§ **Exercise directions**: According to the article on the Solar Impulse 2, why was the plane's Thursday takeoff canceled?

Solar plane attempting to be first to circumnavigate world without using fuel is stuck in China
Solar Impulse 2 attempts to prove the power of renewable energy
The Solar Impulse 2, the experimental plane attempting to fly around the world without using a drop of fuel, has been grounded by the weather in China.
What was supposed to be an overnight pit stop in the southwestern city of Chongqing has now stretched into a two-and-a-half week stay.
It’s an unexpected layover that is testing the patience of the pilots and more than 60 team members, just a quarter of the way along a journey that will cover some 35,000 kilometers (21,748 miles) over five months.
“You can believe that your will can influence the weather,” says pilot Bertrand Piccard, who comes from a long family line of explorers. But “then you’ll be really disappointed because it doesn’t work.
“Or you just know that it’s an adventure you do with the forces of nature.”
Piccard, along with Andre Borschberg, a Swiss engineer, are taking turns flying the single-seater aircraft, which took off from Abu Dhabi on March 9 and has successfully flown through Oman, India, and Myanmar.
There is much at stake. Their mission, which the pilots say is aimed at proving the power of renewable energy, and inspiring innovation, has been 12 years in the making. In many ways, it has become Piccard and Borschberg’s raison d’etre.
Small window for departure
But so far, the Solar Impulse 2 has been spending a lot of time on the ground.
The latest setback came when a Thursday takeoff was canceled, because the cross winds in Nanjing, the plane’s destination, were forecast to be too strong around its expected landing time.
Because of its weight, at just 2,300 kilograms – about the same as a large SUV – the aircraft needs near perfect weather conditions, including cross winds of less than 4 knots, or about 7 kilometers an hour, in order to fly.
While the team is used to waiting, they are clearly eager to move on.
“Our boss is the sun,” says Solar Impulse spokeswoman Claudia Durgnat.
Durgnat says there may be a tiny window ahead, with the next possible departure from Chongqing on Tuesday. “It’s not good before, and the days after don’t look very clear.”
Even with the delay, Durgnat says, the plane technically isn’t behind schedule.

§ **Data listing**:
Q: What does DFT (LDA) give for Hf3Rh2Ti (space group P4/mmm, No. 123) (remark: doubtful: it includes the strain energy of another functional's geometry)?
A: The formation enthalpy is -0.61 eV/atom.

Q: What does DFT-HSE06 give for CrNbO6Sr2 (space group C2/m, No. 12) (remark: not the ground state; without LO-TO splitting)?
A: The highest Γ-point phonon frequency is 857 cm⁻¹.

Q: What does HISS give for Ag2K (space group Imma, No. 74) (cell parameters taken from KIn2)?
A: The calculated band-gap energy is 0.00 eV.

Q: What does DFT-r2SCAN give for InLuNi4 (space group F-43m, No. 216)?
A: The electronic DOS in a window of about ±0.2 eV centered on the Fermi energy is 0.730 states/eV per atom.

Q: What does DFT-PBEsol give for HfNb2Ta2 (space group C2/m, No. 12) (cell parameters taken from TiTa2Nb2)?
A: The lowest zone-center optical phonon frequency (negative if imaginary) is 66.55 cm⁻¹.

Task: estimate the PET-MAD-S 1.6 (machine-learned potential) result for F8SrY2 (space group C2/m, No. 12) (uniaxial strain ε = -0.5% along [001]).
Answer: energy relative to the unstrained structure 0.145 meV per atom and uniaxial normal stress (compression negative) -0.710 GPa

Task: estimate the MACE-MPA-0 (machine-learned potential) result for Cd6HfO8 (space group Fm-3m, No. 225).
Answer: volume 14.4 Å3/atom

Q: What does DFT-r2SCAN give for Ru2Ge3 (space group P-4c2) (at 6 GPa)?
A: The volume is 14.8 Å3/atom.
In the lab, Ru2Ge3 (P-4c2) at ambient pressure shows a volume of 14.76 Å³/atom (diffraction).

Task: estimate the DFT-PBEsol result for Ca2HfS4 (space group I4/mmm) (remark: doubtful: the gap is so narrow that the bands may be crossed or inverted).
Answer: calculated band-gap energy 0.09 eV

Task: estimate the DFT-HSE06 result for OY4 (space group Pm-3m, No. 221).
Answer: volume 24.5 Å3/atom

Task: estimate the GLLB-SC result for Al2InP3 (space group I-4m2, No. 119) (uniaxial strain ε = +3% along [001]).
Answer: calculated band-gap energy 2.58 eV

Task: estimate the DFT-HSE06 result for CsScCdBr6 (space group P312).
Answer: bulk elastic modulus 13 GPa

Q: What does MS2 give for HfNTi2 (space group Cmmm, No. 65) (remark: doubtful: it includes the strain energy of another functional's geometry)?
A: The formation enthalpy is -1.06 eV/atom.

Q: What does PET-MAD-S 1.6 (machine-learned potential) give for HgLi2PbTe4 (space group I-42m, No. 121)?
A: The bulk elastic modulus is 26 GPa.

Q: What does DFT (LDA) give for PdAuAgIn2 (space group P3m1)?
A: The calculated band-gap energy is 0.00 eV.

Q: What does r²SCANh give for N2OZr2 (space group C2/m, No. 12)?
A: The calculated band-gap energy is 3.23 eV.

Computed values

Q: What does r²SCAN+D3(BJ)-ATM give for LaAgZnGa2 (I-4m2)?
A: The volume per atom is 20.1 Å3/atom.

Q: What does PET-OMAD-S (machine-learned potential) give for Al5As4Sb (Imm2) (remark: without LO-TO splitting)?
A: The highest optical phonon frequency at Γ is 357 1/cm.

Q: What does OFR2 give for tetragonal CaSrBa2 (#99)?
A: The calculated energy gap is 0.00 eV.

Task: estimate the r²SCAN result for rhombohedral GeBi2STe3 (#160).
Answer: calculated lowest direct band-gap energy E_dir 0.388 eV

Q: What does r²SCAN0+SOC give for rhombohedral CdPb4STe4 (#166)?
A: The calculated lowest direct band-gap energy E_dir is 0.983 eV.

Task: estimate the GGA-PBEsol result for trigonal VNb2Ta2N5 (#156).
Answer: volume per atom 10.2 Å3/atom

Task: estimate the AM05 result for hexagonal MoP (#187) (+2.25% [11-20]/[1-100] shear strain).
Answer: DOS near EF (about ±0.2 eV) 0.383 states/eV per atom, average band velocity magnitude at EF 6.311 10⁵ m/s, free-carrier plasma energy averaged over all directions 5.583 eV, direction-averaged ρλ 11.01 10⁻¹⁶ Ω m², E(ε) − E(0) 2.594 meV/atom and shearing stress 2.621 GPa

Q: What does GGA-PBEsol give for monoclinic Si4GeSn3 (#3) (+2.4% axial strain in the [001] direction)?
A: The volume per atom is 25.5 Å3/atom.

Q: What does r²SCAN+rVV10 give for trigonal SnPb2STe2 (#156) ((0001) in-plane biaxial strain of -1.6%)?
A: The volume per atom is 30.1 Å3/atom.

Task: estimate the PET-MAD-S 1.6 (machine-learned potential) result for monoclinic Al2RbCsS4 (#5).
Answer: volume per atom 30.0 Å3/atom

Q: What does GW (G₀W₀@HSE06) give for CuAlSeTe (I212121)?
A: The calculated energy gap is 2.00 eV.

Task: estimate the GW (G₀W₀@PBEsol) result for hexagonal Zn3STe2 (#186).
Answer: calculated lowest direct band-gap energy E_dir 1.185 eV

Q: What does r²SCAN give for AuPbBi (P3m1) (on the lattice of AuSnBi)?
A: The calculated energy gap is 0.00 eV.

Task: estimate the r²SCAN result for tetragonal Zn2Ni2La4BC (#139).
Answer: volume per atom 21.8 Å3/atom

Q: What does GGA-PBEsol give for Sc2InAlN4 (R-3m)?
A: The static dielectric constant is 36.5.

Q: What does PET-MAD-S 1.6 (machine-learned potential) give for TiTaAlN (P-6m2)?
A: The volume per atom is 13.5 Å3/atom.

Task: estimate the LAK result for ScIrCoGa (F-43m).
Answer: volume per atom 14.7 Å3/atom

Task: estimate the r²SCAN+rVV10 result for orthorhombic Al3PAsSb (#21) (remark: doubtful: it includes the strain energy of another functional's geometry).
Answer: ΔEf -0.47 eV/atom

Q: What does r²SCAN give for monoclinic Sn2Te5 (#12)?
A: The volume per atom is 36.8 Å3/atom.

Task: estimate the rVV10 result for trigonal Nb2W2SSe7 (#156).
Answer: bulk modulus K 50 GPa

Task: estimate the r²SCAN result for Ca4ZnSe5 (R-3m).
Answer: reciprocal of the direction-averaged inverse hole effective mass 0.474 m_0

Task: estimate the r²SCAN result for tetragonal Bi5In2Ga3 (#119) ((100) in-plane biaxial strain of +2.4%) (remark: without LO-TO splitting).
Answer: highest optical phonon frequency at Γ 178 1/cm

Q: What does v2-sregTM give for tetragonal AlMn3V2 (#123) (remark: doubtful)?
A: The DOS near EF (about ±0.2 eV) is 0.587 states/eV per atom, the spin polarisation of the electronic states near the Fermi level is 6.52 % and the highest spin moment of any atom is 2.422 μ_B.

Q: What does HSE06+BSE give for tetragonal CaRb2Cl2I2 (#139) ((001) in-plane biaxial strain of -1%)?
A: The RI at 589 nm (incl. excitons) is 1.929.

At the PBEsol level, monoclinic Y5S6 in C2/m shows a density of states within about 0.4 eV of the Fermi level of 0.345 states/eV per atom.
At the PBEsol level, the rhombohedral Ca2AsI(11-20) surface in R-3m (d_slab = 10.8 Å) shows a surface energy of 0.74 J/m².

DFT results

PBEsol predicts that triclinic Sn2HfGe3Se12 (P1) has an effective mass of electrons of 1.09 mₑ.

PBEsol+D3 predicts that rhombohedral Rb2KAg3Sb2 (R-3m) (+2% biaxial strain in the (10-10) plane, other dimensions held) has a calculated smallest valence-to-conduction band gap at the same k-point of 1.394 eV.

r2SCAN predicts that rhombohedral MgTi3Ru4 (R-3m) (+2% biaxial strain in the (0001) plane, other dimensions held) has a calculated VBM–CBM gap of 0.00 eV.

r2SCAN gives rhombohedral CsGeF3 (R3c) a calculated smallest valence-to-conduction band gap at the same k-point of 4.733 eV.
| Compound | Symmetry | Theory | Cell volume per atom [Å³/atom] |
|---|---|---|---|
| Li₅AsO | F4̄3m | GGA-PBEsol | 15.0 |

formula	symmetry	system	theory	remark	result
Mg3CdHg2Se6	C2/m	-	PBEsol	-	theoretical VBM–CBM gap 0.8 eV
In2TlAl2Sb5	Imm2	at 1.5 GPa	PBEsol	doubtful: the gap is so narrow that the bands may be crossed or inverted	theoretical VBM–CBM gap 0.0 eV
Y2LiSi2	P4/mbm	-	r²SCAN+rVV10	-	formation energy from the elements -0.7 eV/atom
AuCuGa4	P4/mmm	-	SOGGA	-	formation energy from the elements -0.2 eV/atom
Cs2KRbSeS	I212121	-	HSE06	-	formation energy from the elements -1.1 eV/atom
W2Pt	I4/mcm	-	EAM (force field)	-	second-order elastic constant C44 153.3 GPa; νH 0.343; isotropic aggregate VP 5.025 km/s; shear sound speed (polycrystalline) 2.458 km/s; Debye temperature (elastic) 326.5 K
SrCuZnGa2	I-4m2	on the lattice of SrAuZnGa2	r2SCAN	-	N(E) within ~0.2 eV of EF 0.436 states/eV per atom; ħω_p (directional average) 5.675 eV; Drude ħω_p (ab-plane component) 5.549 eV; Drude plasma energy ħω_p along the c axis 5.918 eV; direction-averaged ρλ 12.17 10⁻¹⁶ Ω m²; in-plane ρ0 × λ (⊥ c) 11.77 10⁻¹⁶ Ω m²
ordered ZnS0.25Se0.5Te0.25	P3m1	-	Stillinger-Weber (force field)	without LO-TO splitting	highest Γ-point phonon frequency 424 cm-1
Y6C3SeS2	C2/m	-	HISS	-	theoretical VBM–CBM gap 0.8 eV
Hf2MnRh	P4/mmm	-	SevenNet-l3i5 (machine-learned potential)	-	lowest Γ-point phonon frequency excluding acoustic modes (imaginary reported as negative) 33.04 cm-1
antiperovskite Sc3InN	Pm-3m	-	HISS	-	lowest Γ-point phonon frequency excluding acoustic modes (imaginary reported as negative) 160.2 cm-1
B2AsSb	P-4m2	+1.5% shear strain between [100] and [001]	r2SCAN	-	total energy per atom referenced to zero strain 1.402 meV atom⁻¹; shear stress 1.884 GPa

§ **Solution for this problem**: The cross winds in Nanjing, the plane's destination, were forecast to be too strong around its expected landing time.